Why I Don’t Wear a Smartwatch.

The Obsession

Edition - 016

Welcome to The Obsession, glad you’re here.

Around 30% of adults in the U.S. wear a smartwatch. Here’s why I don’t.

It started one day at church. I caught myself flipping through my Apple Watch; checking something, swiping something, doing what I guess I had trained myself to do whenever I had 10 seconds of “nothing.”

And I had an aha moment.

“Tyler… you can’t even sit still and listen to something for 30 minutes. You suck.”

Not my proudest inner monologue, but it was honest.

That afternoon I took the watch off, and I haven’t put it on since.

So here are three quick points (I have more) on why I don’t wear a smartwatch, and why I think you should at least question if you need one.

1) You already have too many screens

Phone. Work computer. TV. Kindle. iPad. Car screen. The list never ends.

We don’t need another screen strapped to our body.

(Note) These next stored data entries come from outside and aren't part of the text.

Approximate values from a learned model for possibly hypothetical materials.

With ML-HSE06 + spin-orbit coupling, we obtain for the junction between AlSb and In0.8125Ga0.1875As, strained to Zn0.625Cd0.375Se (001) an estimated energy gap of AlSb of 0.95 eV.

Formula; Symmetry; Method; Largest atomic moment [μB]
C4 N4 Ni1 Pd1; Cmcm; ML-r2SCAN+rVV10; 1.52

A fitted model's guesses

When amorphous Mg45Si26Al20Sb9 oxide is calculated with ML-r²SCAN+rVV10 (remark: a learned potential made the glass), the Young's modulus is 110 GPa.

When amorphous Sn70In20Ag10 oxide is calculated with ML-r²SCAN+rVV10 (remark: a learned potential made the glass), the Young's modulus is 116 GPa.

We ran ML-r²SCAN+rVV10 on non-crystalline In₀.₆₂Ga₀.₁₇Pb₀.₁₅Sn₀.₀₆O₁.₄₅ (remark: a learned potential made the glass) and found that its Young's modulus is 87 GPa.

We ran ML-r²SCAN+rVV10 on 94.2SiO2–3.7Al2O3–2.1P2O5 glass (mol%) (remark: a learned potential made the glass) and found that its Young's modulus is 69 GPa.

{"formula": "monoclinic C7H7N3O2", "sg": "No. 7", "case": "C on the H site", "xc": "ML-r2SCAN with HSE06 band edges", "remark": "further charges may be stable", "transition level ε(0/+) measured from the VBM [eV]": 1.33}
{"formula": "Li2YBiTe", "sg": "P-1", "xc": "ML-r²SCAN", "bulk elastic modulus [GPa]": 36.2}
{"formula": "monoclinic Hf6As2O(711) surface", "sg": "No. 12", "xc": "ML-GGA-PBEsol", "surface energy γ [J/m²]": 1.82}
{"formula": "a-Pb-Si-Ge (8 at.% Si and 5 at.% Ge, balance Pb)", "xc": "ML-r2SCAN with HSE06's shift", "remark": "a learned potential made the glass; this method failed a lab check", "predicted Tauc gap energy ET [eV]": 1.08}
{"formula": "rhombohedral Ba4HfSe6", "sg": "No. 148", "case": "absolute temperature 300 K", "xc": "ML-r2SCAN+rVV10", "κL (isotopically pure) [W m-1 K-1]": 1.26}
{"formula": "monoclinic SrAsSe", "sg": "No. 12", "case": "As vacancy defect", "xc": "ML-HSE", "remark": "further charges may be stable", "transition level ε(-/0) measured from the VBM [eV]": 0.45}
{"formula": "tetragonal Pr5Cu5Sb5Se2O3", "sg": "No. 129", "xc": "ML-r²SCAN", "remark": "without LO-TO splitting", "highest optical phonon frequency at Γ [cm-1]": 376}
{"formula": "tetragonal YNiCo6", "sg": "No. 123", "xc": "ML-r²SCAN", "formation enthalpy [eV atom⁻¹]": -0.01}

And if I’m being honest, for a long time I brushed off the whole “we’re addicted to our phones” thing. I’d hear it and think, that’s not me, and then I’d justify it.

Is that you?

If you just came up with an excuse in your head… it probably is.

The watch doesn’t solve the problem. It makes the problem more efficient.

2) It kills the quiet

Notifications nonstop. Always connected. Always reachable. Always “on.”

And the sneaky part is it takes the only small breaks you used to have; waiting in line, walking to your car, sitting for a minute before a meeting, and turns them into more inputs.

I’ve started to value the time between things.

The moments between tasks or events where you’re not staring at a screen, not reacting, not consuming. Just being.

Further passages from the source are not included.